Along with our friend, Sheila, we toured the Canadian Museum for Human Rights. It is an architectural wonder on the outside, but a somber experience on the inside. Will we humans ever learn from our history?

Entrance to the exhibits:

A few of the exhibits:

–Women’s rights and aboriginal women’s continuing struggles

–Religious rights (and the creation of Canada’s Charter of Rights and Freedoms)

–Racial rights and Viola Desmond’s bravery

There were also many separate exhibits on the various regimes that have oppressed humans.  Of course, the largest was the Nazi exhibit.

There were also bold messages about one’s behaviour when others around you are being persecuted.

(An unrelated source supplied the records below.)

Calculated properties

1. deformation stacking fault I2 on the (0001) basal plane of a random hexagonal close-packed Ru₀.₈₃₃Ir₀.₁₆₇ alloy, in the absence of segregation: r2SCAN (remark: rough) rigid-body expansion along the fault-plane normal 0.08 Å
2. monoclinic ZrO2 (space group P21/c), Ge migration by the interstitial mechanism, path: the lowest for long-range travel within one plane, charge +4: PBEsol (remark: not checked against measurements) activation barrier for hopping 2.55 eV
3. surface-fluorinated α-Al₂O₃(0001), 15.3 F nm⁻², top Al atom (originally bonded to 3 O and 3 F) carrying 1 dmae (the surface has 1 F fewer; dmae = 2-dimethylaminoethoxide), simulation cell with a 1.37 nm² cross-section parallel to the surface: r2SCAN+rVV10 net Bader charge on the Al atom 2.62 e, total Bader charge of the ligands -0.81 e, outward atomic displacement of Al 0.07 Å, minimum Al-surface bond length 1.76 Å, number of bonds still linking the Al atom to the surface 5
4. H-Si(100) surface (2×1, 1 H on each dimer atom), etch step (*Si)2(*SiH)Si(OH) + HF(g) → (*Si)(*SiH)SiF(OH) + *SiH (HF breaking the Si-Si back bond), computational cell spanning 1.18 nm² in the surface plane: HSE06-D3(BJ)//r2SCAN+rVV10 (remark: its k-points omit Γ, so the gap may be too wide) theoretical electronic gap of the starting thin slab model, counting surface states 2.09 eV, position of the slab's highest filled level prior to reaction, with the vacuum level set to zero -5.39 eV, lowest unoccupied level of the slab relative to the vacuum level before reaction -3.30 eV, theoretical thin-slab band gap including surface states at the transition state 2.03 eV, theoretical energy gap Eg of the thin slab with its surface states after reaction, before product desorption 2.21 eV
5. elementary step Ti(CH₃C(CH₂)CH₃)Br₃* → TiBr₃* + CH₃C(CH₂)CH₃* over γ-TiAl(110) with Al termination: optB88-vdW//rev-vdW-DF2 (remark: the same calculation in rev-vdW-DF2 missed its lab check; the barrier may be far too high, as the path may not begin at the reactant's lowest pose; no saddle, as the path falls straight to the products) maximum energy along the proposed reaction path, relative to the adsorbed reactant 0.25 eV
6. a-In–Ga–Zn–O with cation ratio In:Ga:Zn = 1:3:6, O atom (bonded to 3 Ga; 2.87 Å from the defect) at an O vacancy holding one H (charge -1; as H on metal; the missing O was bonded to 2 Ga and 2 Zn; nearest metals Ga at 1.8 Å, Ga at 2.2 Å, Zn at 2.4 Å, Zn at 2.6 Å and Zn at 2.9 Å): HSE06 on r2SCAN geometries (remark: such values missed their lab check; a learned potential made the glass; metals trap two of the electrons, and in HSE06 such forms are almost never as stable as charge +1) oxygen-17 quadrupolar coupling C_Q 6.21 MHz
7. bare W(110) slab, surface W atom (bonded to 10 W, and to In of the adsorbate; level with the adsorbate-free surface's top heavy atom; one of 4 alike) beside reacted InMe3 (split into CH3In (on W) and 2 × CH3 (on W)), 0.88 nm⁻² coverage: RPBE ΔSCF on r2SCAN+rVV10 geometries (remark: its lab check passed, but had no case like this; other products may be lower) binding energy Eb of the tungsten 4f7/2 level with respect to the Fermi energy after calibration to one experimental line 31.02 eV, XPS chemical shift of W 4f7/2 from the substrate component -0.37 eV
8. aluminum nitride, Al_N, charge 0, spin 1, about C3v symmetry, nucleus: N with 4 Al at 1.86 to 1.92 Å, 3.4 Å from the atom with the most spin, mean of 3 alike: HSE06 Np↑ − Np↓ in the atom's PAW sphere 0.012 electrons
9. gas-phase ion-pair formation e⁻ + IrCp(CO)2 → Ir(CO)2⁻ + Cp⁺ + e⁻: B2GP-PLYP-D3(BJ)//ωB97X-D3(BJ) (remark: not checked against measurements) 0 K thermochemical threshold energy 10.20 eV
10. 1.0×10²¹ cm⁻³ Al-doped SiC (polytype 4H, P63mc, C-site dopant fraction 2.08%), r2SCAN cell dimensions of the dopant-free crystal, periodic neutral dopants, h site 4-fold coordinated by Si, local point group 3m, spin-orbit effects excluded: TASK on r2SCAN geometries (remark: not checked against measurements; another form is close in energy, and other methods may prefer it) band velocity relative to the undoped band's (corrected for the array's band folding, valence band, at the level that one hole per dopant would reach) 0.79, retained unfolding weight (valence band, at the level for 1 hole per dopant) 75 %, share of the band on Al (valence band, at the level that one hole per dopant would reach) 0.5 %, share of the band on the replaced atom before doping (valence band, at the level that one hole per dopant would reach) 1.6 %
11. step SiH₄* + Br* → SiH₃* + HBr* on Mo(110) with a preadsorbed Br coverage of 6.2 nm⁻², 1.12 nm² of surface per periodic cell: optB88-vdW//rev-vdW-DF2 (remark: not checked against measurements; an adsorbed state may be short-lived; it may split as it lands) ΔrE for separately adsorbed species 1.38 eV
12. thermal ALD of Ru on Ru(0001) from Ru(acac)2(CO)2, then N2H4, doses: 10 Pa for 2 s then 100 Pa for 10 s, with 5 s purges, acac: acetylacetonate: a mean-field microkinetic model on optB88-vdW//rev-vdW-DF2 (worse than guessing on published processes) (remark: this model missed its lab check; the model has no sink for the precursor's carbon, so any that stays limits growth; self-limited growth) net Ru GPC at 300 °C 2.0 atoms/nm², net Ru GPC at 400 °C 2.2 atoms/nm²
13. reaction [ZnCl(H₂O)₅]⁺ + Cl⁻ ⇌ [ZnCl₂(H₂O)₂] + 3 H₂O in aqueous solution: ωB97M-V/SMD//B3LYP-D4 with 12 explicit outer waters (remark: this method missed its lab check; the method's mean absolute error on like measurements is 1.8 log units) log10 of the complex formation constant at 25 °C 1.0, standard Gibbs free energy of reaction at 25 °C -6.0 kJ/mol
14. initially bare Ni(100), after adsorbing 4.2 S per nm², reaction S(g) → S(surface), 0.96 nm² cell: rev-vdW-DF2//r2SCAN+rVV10 (remark: r2SCAN+rVV10 missed its lab check; its electronic state is in doubt) average reaction energy from zero to this coverage -6.01 eV
15. the reaction SiH3OCH3* → SiH2OCH3* + H* on Si-terminated TaSi2(10-12): harmonic transition-state theory on rev-vdW-DF2 (remark: this method missed its lab check on barriers) log10 of the forward rate coefficient in s⁻¹ at 200 °C 11.6, log10 of the forward rate coefficient in s⁻¹ at 300 °C 11.7, log10 of the forward rate coefficient in s⁻¹ at 400 °C 11.8, log₁₀ of the surface reaction probability per collision from the gas phase at 300 °C 0.0
16. alpha-quartz SiO2 (space group P3221), Y on Si's site, charge -1: r2SCAN (remark: such values missed their lab check) initial-state ΔBE(O 1s) vs. defect-free crystal (single atom at r = 3.9 Å from defect center) -0.71 eV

This museum is a must-see for all.  It requires much reading, but there are some interactive exhibits and video interviews throughout to break up the reading.  We spent several hours there and were disappointed to discover that it closed at 5pm, so we had to rush through the last few floors.  Those last floors were the most uplifting.

The next day, we took Daisy and Poppy, and Sheila brought Kenzie (Westie) and Bunnah (Scottie) and walked all around St. Boniface and The Forks.

The Cathedral was destroyed in a fire, but the ruins remain, and a new cathedral was built inside the ruins.  On the grounds of the cathedral is a cemetery which includes the grave of Louis Riel.  Riel led an uprising (The Riel Rebellion) against the Canadian government in 1885.  He was hanged for treason; however, he is honoured as a hero in many parts of Canada.

The Forks is where the Red and Assiniboine Rivers meet. It has a very long history and is now a National Historic Site.

There is an interesting astronomy installation in the park.  There are huge structures that point to various star clusters and a description below each one.  You have to get the full effect at night, of course.

We had lunch at The Forks Market. The dogs really enjoyed helping Sheila with her fish and chips! Afterwards, Sheila and her girls left for points east to meet up with Donna Dee and her pack. They are heading to the east coast. We will meet up with them in BC and head south together this winter. Happy trails Sheila and Donna!